Part 3: Logstash - Data Processing Pipeline

The Day Logstash Saved My Sanity

Picture this: 15 different microservices, each logging in its own creative format:

Service A: [2025-01-15 10:30:45] ERROR - Payment failed
Service B: ERROR|2025-01-15T10:30:45Z|user_service|Authentication timeout
Service C: {"timestamp":1705318245,"level":"error","msg":"Database connection lost"}

Searching was a nightmare. Correlating errors across services? Forget it.

Then I discovered Logstash. Within a day, I had:

Unified JSON format across all services
Parsed timestamps into proper date fields
Extracted user IDs, trace IDs, error codes
Enriched logs with environment and region data
Routed everything to Elasticsearch

Logstash is the unsung hero of the ELK stack. It's the data janitor that cleans up your mess.
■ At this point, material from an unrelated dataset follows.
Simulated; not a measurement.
{"property": "hyperfine couplings of a paramagnetic defect, as ESR and ENDOR would see them", "host": "wurtzite ZnO", "formula": "ZnO", "defect": "a vacancy of Zn", "symbol": "v_Zn", "charge": 0, "spin_S": "1", "method": "Every coupling is calculated by DFT, and not measured, in the plane-wave PAW program VASP 6.6.1 (a patched build), with the tensors as in Szász, Hornos, Marsman and Gali (Phys. Rev. B 88, 075202). Each is under its method's name: the screened hybrid HSE06; DD-PBE0, an unscreened hybrid with a share of 1/ε∞ = 0.229 of exact exchange (with ε∞ from r²SCAN in our DFT code); the meta-GGA r²SCAN; or the GGA PBEsol. With less exact exchange a trapped carrier tends to spread further. The cell has 140 sites, on r²SCAN's lattice from our DFT code, with the Γ point alone, a cutoff of 400 eV and the PAW files O and Zn_GW. The starting structure and the spin came from an earlier search over sites, shapes and spins, in r²SCAN and HSE06 in our DFT code. HSE06 relaxed it at that spin, aiming at forces under 0.05 eV/Å. Each method was then made self-consistent at that one structure and spin, from HSE06's orbitals. To show the one k-point's error, which is probably smaller in the hybrids, PBEsol was also run on a 2×2×2 Monkhorst–Pack mesh. The contact term includes VASP's perturbative term for the core's polarisation at O, which VASP finds with a GGA's potential in every method. It leaves out the frozen core's polarisation at Zn. No zero-field splitting is given, since this method can't give one for spins on heavier atoms or on separate anions. The calculation is scalar-relativistic, with no spin–orbit coupling, and so has no g shift and no orbital term. It has no vibrations either. Nuclear spins, moments and abundances are from EasySpin's table, after Stone (IAEA INDC(NDS)-0658 and 0650).", "lab_check": "For nuclei other than transition-metal guests' own, the method passed its check against 73 measured couplings of 45 centres: HSE06's median error in a coupling's size was 7%, with 65 within 30%. DD-PBE0's was 7%, r²SCAN's 10% and PBEsol's 19%. HSE06's median error in 16 measured quadrupole couplings' sizes was 7%, and 56 of 69 centres had the point group of their source's model. Signs weren't checked, and many of the measured values were read from abstracts or from others' tables. Another 10 measured centres have no finished calculation.", "known_error": "In tests in HSE06 on a few centres, the largest coupling of the atom with the most spin changed by up to 6% in a cell twice as large (5 centres, in SiC, AlN, Si₃N₄ and HfO₂), by up to 3% with a higher cutoff and finer grids (9 centres), and by under 1% when relaxed further (10). Weaker couplings changed by up to 11%, 6% and 24%. All of those were at the Γ point. In narrower gaps the spin reaches further, and the errors are larger: for Se⁺ in Si, in PBEsol, 512 sites on a mesh changed the nearest Si's coupling by about 20%, and a weaker one by over a factor of two. Each PAW file was tested on a few small radicals or free ions, against all-electron X2C in PySCF in the same functional, with the coupling's operator by our own code. Each isotope below has VASP's error in a for the worst test with s-like spin, and for the worst with pure p or d spin, whose a comes from polarisation alone, where there was such a test. Those errors are percentages of the all-electron HSE06 value, and a positive one lies on the side away from zero. With p or d spin, much of r²SCAN's and PBEsol's difference from HSE06 in a is this error in the core's treatment, so b and the atoms' spins compare the functionals more fairly. The field gradients weren't tested in that way. Searching 61 defects again, with three times the random moves, found a lower state at 7 of their 183 stable charges (4%).", "definitions": "Couplings are for H = S·A·I, with the state's whole spin S, and include the sign of the isotope's magnetic moment. The isotropic part a is the contact term. The axial part b is half of the dipolar principal value of largest size, so an axial tensor has a + 2b along its axis and a − b across it. At g = 2, 28.0 MHz splits a line by 1 mT. Vzz is the electric field gradient's principal value of largest size, and η is |Vxx − Vyy|/|Vzz|. In the methods other than HSE06, b and Vzz are from the principal values whose axes lie nearest to HSE06's. An atom's spin is the net spin, in electrons, of all the space that is nearer to it than to any other atom, so a vacancy's is shared among its neighbours. The parts by angular momentum are those within its PAW sphere, which misses much of a diffuse orbital and can take in some of a neighbour's. Places are in Å from the defect's middle. They and the axes are in the Cartesian frame of the primitive cell below. A small v is a vacancy.", "notes": ["In PBEsol on the mesh a level is partly filled, or a filled one lies above an empty one, so there the state isn't a gapped ground state at this spin."], "structure_in_HSE06": {"in_words": "A 4-fold site of Zn is empty.", "atoms_as_element_x_y_z_spin": ["O -1.68 0.97 -0.67 0.04", "O 0.03 -0.02 2.11 0.03", "O 1.83 1.06 -0.72 0.85", "O 0.00 -2.12 -0.72 0.85"]}, "spin_on_all_atoms_by_element": {"HSE06": {"O": 1.97, "Zn": 0.03}, "DD-PBE0": {"O": 1.96, "Zn": 0.04}, "r²SCAN": {"O": 1.82, "Zn": 0.17}, "PBEsol": {"O": 1.72, "Zn": 0.28}, "PBEsol on the mesh": {"O": 1.74, "Zn": 0.26}}, "isotopes": {"¹⁷O": {"I": "5/2", "γ/2π_MHz/T": -5.774, "Q_barn": -0.0256, "natural_abundance_percent": 0.038, "tests_on_radicals": {"with s-like spin": {"all_electron_a_in_HSE06_MHz": -275, "VASP's_error_percent": {"HSE06": 3, "r²SCAN": 15, "PBEsol": 6}}, "with pure p spin": {"all_electron_a_in_HSE06_MHz": -58.8, "VASP's_error_percent": {"HSE06": 5, "r²SCAN": 69, "PBEsol": 19}}, "VASP's_error_in_b_in_HSE06_percent": 2}}, "⁶⁷Zn": {"I": "5/2", "γ/2π_MHz/T": 2.669, "Q_barn": 0.15, "natural_abundance_percent": 4.1, "tests_on_radicals": {"with s-like spin": {"all_electron_a_in_HSE06_MHz": 577, "VASP's_error_percent": {"HSE06": -2, "r²SCAN": -1, "PBEsol": 0}}, "VASP's_error_in_b_in_HSE06_percent": 3}}}, "about_the_shells": "No symmetry was imposed on the runs. The approximate point group has those of the crystal's operations that keep the nearby atoms within 0.07 Å (0.2 Å in a flexible network, if its bonds match), and the main spins and their couplings within 15%, in HSE06 or on a mesh if one was run. Spins and tensors are averaged over it, since the supercell and its k-point often have less symmetry than the defect. Where they split like nuclei by more than that, the group found is too low. A shell is the nuclei of one element that lie about as far from the defect's middle and whose principal values match within about 5% of the largest, by symmetry or by chance. Its values are their mean, and its place, neighbours and axis are those of one of them. Only the defect's own atoms, those with the most spin and the most strongly coupled are given, and none that lies nearly as close to the defect's image in the next cell. The values are for one frozen structure, whose spin can be gathered on fewer atoms than ESR finds. A real centre that hops or tunnels between like distortions shows their average, and one on another of the host's sites may differ.", "approximate_point_group": "Cs", "shells": [{"nucleus": "¹⁷O", "count": 2, "role": "the one with the most spin in HSE06", "place_Å": "1.83 1.06 -0.72", "neighbours": "3 Zn at 2.00 to 2.01 Å", "spin_on_each_atom": {"HSE06": 0.848, "DD-PBE0": 0.831, "r²SCAN": 0.544, "PBEsol": 0.403, "PBEsol on the mesh": 0.429}, "spin_in_its_sphere_in_HSE06": {"s": 0.013, "p": 0.675}, "isotropic_a_MHz": {"HSE06": -27.3, "DD-PBE0": -25.9, "r²SCAN": -33.4, "PBEsol": -8.43, "PBEsol on the mesh": -9.02}, "core's_part_of_a_in_HSE06_MHz": 53.6, "axial_b_MHz": {"HSE06": -62.1, "DD-PBE0": -61.1, "r²SCAN": -39.7, "PBEsol": -27.2, "PBEsol on the mesh": -29.2}, "principal_values_in_HSE06_MHz": [-152, 34.9, 34.8], "axis_of_b_in_HSE06": "0.83 0.44 -0.34", "quadrupole_coupling_eQVzz/h_MHz": {"HSE06": -13.0, "DD-PBE0": -12.7, "r²SCAN": -6.22, "PBEsol": -2.57, "PBEsol on the mesh": -3.1}, "η_in_HSE06": 0.01}, {"nucleus": "⁶⁷Zn", "count": 2, "place_Å": "3.30 -0.05 0.05", "from_the_nearest_atom_with_the_most_spin_Å": 2.0, "neighbours": "4 O at 1.94 to 2.00 Å", "spin_on_each_atom": {"HSE06": 0.006, "DD-PBE0": 0.006, "r²SCAN": 0.012, "PBEsol": 0.016, "PBEsol on the mesh": 0.016}, "spin_in_its_sphere_in_HSE06": {"s": -0.005, "p": -0.006, "d": 0.017}, "isotropic_a_MHz": {"HSE06": -9.82, "DD-PBE0": -9.85, "r²SCAN": -10.2, "PBEsol": -7.61, "PBEsol on the mesh": -7.5}, "axial_b_MHz": {"HSE06": -0.95, "DD-PBE0": -0.99, "r²SCAN": -1.13, "PBEsol": -1.04, "PBEsol on the mesh": -1.05}, "principal_values_in_HSE06_MHz": [-11.7, -9.11, -8.64], "axis_of_b_in_HSE06": "-0.01 0.58 0.81", "quadrupole_coupling_eQVzz/h_MHz": {"HSE06": 16.7, "DD-PBE0": 16.5, "r²SCAN": 12.9, "PBEsol": 11.2, "PBEsol on the mesh": 11.5}, "η_in_HSE06": 0.33}, {"nucleus": "⁶⁷Zn", "count": 2, "place_Å": "1.59 2.89 0.05", "from_the_nearest_atom_with_the_most_spin_Å": 2.0, "neighbours": "4 O at 1.94 to 2.00 Å", "spin_on_each_atom": {"HSE06": 0.004, "DD-PBE0": 0.005, "r²SCAN": 0.01, "PBEsol": 0.014, "PBEsol on the mesh": 0.014}, "spin_in_its_sphere_in_HSE06": {"s": -0.004, "p": -0.006, "d": 0.015}, "isotropic_a_MHz": {"HSE06": -8.91, "DD-PBE0": -8.91, "r²SCAN": -9.35, "PBEsol": -7.26, "PBEsol on the mesh": -7.19}, "axial_b_MHz": {"HSE06": -0.81, "DD-PBE0": -0.84, "r²SCAN": -0.92, "PBEsol": -0.88, "PBEsol on the mesh": -0.89}, "principal_values_in_HSE06_MHz": [-10.5, -8.47, -7.72], "axis_of_b_in_HSE06": "0.48 -0.26 0.84", "quadrupole_coupling_eQVzz/h_MHz": {"HSE06": 17.2, "DD-PBE0": 17.1, "r²SCAN": 13.7, "PBEsol": 12.1, "PBEsol on the mesh": 12.1}, "η_in_HSE06": 0.45}, {"nucleus": "¹⁷O", "count": 1, "place_Å": "-1.68 0.97 -0.67", "from_the_nearest_atom_with_the_most_spin_Å": 3.51, "neighbours": "3 Zn at 1.89 to 1.90 Å", "spin_on_each_atom": {"HSE06": 0.043, "DD-PBE0": 0.05, "r²SCAN": 0.121, "PBEsol": 0.118, "PBEsol on the mesh": 0.136}, "spin_in_its_sphere_in_HSE06": {"s": 0.001, "p": 0.04}, "isotropic_a_MHz": {"HSE06": -3.59, "DD-PBE0": -3.76, "r²SCAN": -8.4, "PBEsol": -3.55, "PBEsol on the mesh": -4.05}, "core's_part_of_a_in_HSE06_MHz": 3.22, "axial_b_MHz": {"HSE06": -3.41, "DD-PBE0": -3.9, "r²SCAN": -8.54, "PBEsol": -7.74, "PBEsol on the mesh": -9.13}, "principal_values_in_HSE06_MHz": [-10.4, -0.62, 0.25], "axis_of_b_in_HSE06": "0.86 -0.50 0.10", "quadrupole_coupling_eQVzz/h_MHz": {"HSE06": 2.99, "DD-PBE0": 2.89, "r²SCAN": 1.88, "PBEsol": 2.09, "PBEsol on the mesh": 1.63}, "η_in_HSE06": 0.04}, {"nucleus": "⁶⁷Zn", "count": 2, "place_Å": "1.59 0.93 -2.71", "from_the_nearest_atom_with_the_most_spin_Å": 2.01, "neighbours": "4 O at 1.93 to 2.01 Å", "spin_on_each_atom": {"HSE06": 0.007, "DD-PBE0": 0.008, "r²SCAN": 0.015, "PBEsol": 0.018, "PBEsol on the mesh": 0.019}, "spin_in_its_sphere_in_HSE06": {"s": -0.005, "p": -0.006, "d": 0.018}, "isotropic_a_MHz": {"HSE06": -9.06, "DD-PBE0": -9.1, "r²SCAN": -9.6, "PBEsol": -7.04, "PBEsol on the mesh": -7.24}, "axial_b_MHz": {"HSE06": 1.09, "DD-PBE0": 1.13, "r²SCAN": 1.24, "PBEsol": 1.05, "PBEsol on the mesh": 1.16}, "principal_values_in_HSE06_MHz": [-10.3, -9.95, -6.88], "axis_of_b_in_HSE06": "0.60 0.35 0.72", "quadrupole_coupling_eQVzz/h_MHz": {"HSE06": 17.2, "DD-PBE0": 16.9, "r²SCAN": 10.8, "PBEsol": 8.57, "PBEsol on the mesh": 9.03}, "η_in_HSE06": 0.08}, {"nucleus": "¹⁷O", "count": 2, "place_Å": "1.61 -4.67 -0.63", "from_the_nearest_atom_with_the_most_spin_Å": 3.02, "neighbours": "4 Zn at 1.95 to 1.99 Å", "spin_on_each_atom": {"HSE06": 0.032, "DD-PBE0": 0.034, "r²SCAN": 0.044, "PBEsol": 0.043, "PBEsol on the mesh": 0.042}, "spin_in_its_sphere_in_HSE06": {"s": 0.001, "p": 0.03}, "isotropic_a_MHz": {"HSE06": -2.02, "DD-PBE0": -1.87, "r²SCAN": -2.44, "PBEsol": -0.63, "PBEsol on the mesh": -1.03}, "core's_part_of_a_in_HSE06_MHz": 2.54, "axial_b_MHz": {"HSE06": -3.04, "DD-PBE0": -3.17, "r²SCAN": -3.82, "PBEsol": -3.37, "PBEsol on the mesh": -3.31}, "principal_values_in_HSE06_MHz": [-8.1, 1.04, 0.99], "axis_of_b_in_HSE06": "-0.38 0.92 0.07", "quadrupole_coupling_eQVzz/h_MHz": {"HSE06": -0.64, "DD-PBE0": -0.67, "r²SCAN": -0.65, "PBEsol": -0.51, "PBEsol on the mesh": -0.52}, "η_in_HSE06": 0.34}, {"nucleus": "¹⁷O", "count": 1, "place_Å": "0.03 -0.02 2.11", "from_the_nearest_atom_with_the_most_spin_Å": 3.52, "neighbours": "3 Zn at 1.89 to 1.90 Å", "spin_on_each_atom": {"HSE06": 0.035, "DD-PBE0": 0.038, "r²SCAN": 0.073, "PBEsol": 0.062, "PBEsol on the mesh": 0.09}, "spin_in_its_sphere_in_HSE06": {"s": 0.001, "p": 0.032}, "isotropic_a_MHz": {"HSE06": -2.67, "DD-PBE0": -2.7, "r²SCAN": -4.83, "PBEsol": -1.64, "PBEsol on the mesh": -2.09}, "core's_part_of_a_in_HSE06_MHz": 2.61, "axial_b_MHz": {"HSE06": -2.56, "DD-PBE0": -2.81, "r²SCAN": -4.04, "PBEsol": -2.64, "PBEsol on the mesh": -3.88}, "principal_values_in_HSE06_MHz": [-7.79, -0.72, 0.5], "axis_of_b_in_HSE06": "-0.27 0.16 0.95", "quadrupole_coupling_eQVzz/h_MHz": {"HSE06": 3.38, "DD-PBE0": 3.36, "r²SCAN": 3.48, "PBEsol": 3.88, "PBEsol on the mesh": 3.15}, "η_in_HSE06": 0.07}, {"nucleus": "¹⁷O", "count": 2, "place_Å": "3.23 3.73 -0.63", "from_the_nearest_atom_with_the_most_spin_Å": 3.02, "neighbours": "4 Zn at 1.96 to 1.98 Å", "spin_on_each_atom": {"HSE06": 0.028, "DD-PBE0": 0.029, "r²SCAN": 0.037, "PBEsol": 0.037, "PBEsol on the mesh": 0.037}, "spin_in_its_sphere_in_HSE06": {"s": 0.001, "p": 0.026}, "isotropic_a_MHz": {"HSE06": -1.78, "DD-PBE0": -1.65, "r²SCAN": -1.89, "PBEsol": -0.39, "PBEsol on the mesh": -0.86}, "core's_part_of_a_in_HSE06_MHz": 2.19, "axial_b_MHz": {"HSE06": -2.66, "DD-PBE0": -2.78, "r²SCAN": -3.22, "PBEsol": -2.87, "PBEsol on the mesh": -2.92}, "principal_values_in_HSE06_MHz": [-7.1, 0.91, 0.84], "axis_of_b_in_HSE06": "0.62 0.78 -0.06", "quadrupole_coupling_eQVzz/h_MHz": {"HSE06": -0.5, "DD-PBE0": -0.52, "r²SCAN": -0.56, "PBEsol": -0.49, "PBEsol on the mesh": -0.49}, "η_in_HSE06": 0.32}], "agreement_between_methods": {"about": "Each is against HSE06. The overlap is 1 − Σ|s − s′|/Σ(|s| + |s′|) over all atoms, and is 1 where their spins are the same. The counts and the mean are over the shells above that have a principal value of 5 MHz or more in HSE06, and the mean is of the changes' sizes. DD-PBE0 has nearly HSE06's share of exact exchange in this host, so their agreement is little test.", "DD-PBE0": {"overlap_of_the_atoms'_spins": 0.98, "shells_with_the_same_sign_of_a": "8 of 8", "same_strongest_shell": true, "mean_change_in_the_largest_principal_value_percent": 3}, "r²SCAN": {"overlap_of_the_atoms'_spins": 0.7, "shells_with_the_same_sign_of_a": "8 of 8", "same_strongest_shell": true, "mean_change_in_the_largest_principal_value_percent": 37}, "PBEsol": {"overlap_of_the_atoms'_spins": 0.56, "shells_with_the_same_sign_of_a": "8 of 8", "same_strongest_shell": true, "mean_change_in_the_largest_principal_value_percent": 28}}, "host_crystal": {"space_group": "P6_3mc", "primitive_cell_Å": ["3.2354 0.0000 0.0000", "-1.6177 2.8020 0.0000", "0.0000 0.0000 5.2115"], "supercell_matrix": [[2, 4, -1], [1, -3, -1], [-4, -3, -1]], "nearest_image_Å": 12.4}, "run_times": ["a rough start in PBEsol or PBEsol+U, an HSE06 relaxation, and the couplings in HSE06 and then in the three other methods, and in PBEsol on a mesh, in VASP (139 atoms): 4,414 s on 32 vCPUs (AMD EPYC)."]}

In this article, I'll share everything I've learned about building Logstash pipelines - from basic parsing to advanced transformations.

What is Logstash?

Logstash is a server-side data processing pipeline that:

Ingests data from multiple sources simultaneously
Transforms it (parse, filter, enrich)
Sends it to multiple destinations (Elasticsearch, S3, etc.)

Think of it as an ETL tool for logs (Extract, Transform, Load).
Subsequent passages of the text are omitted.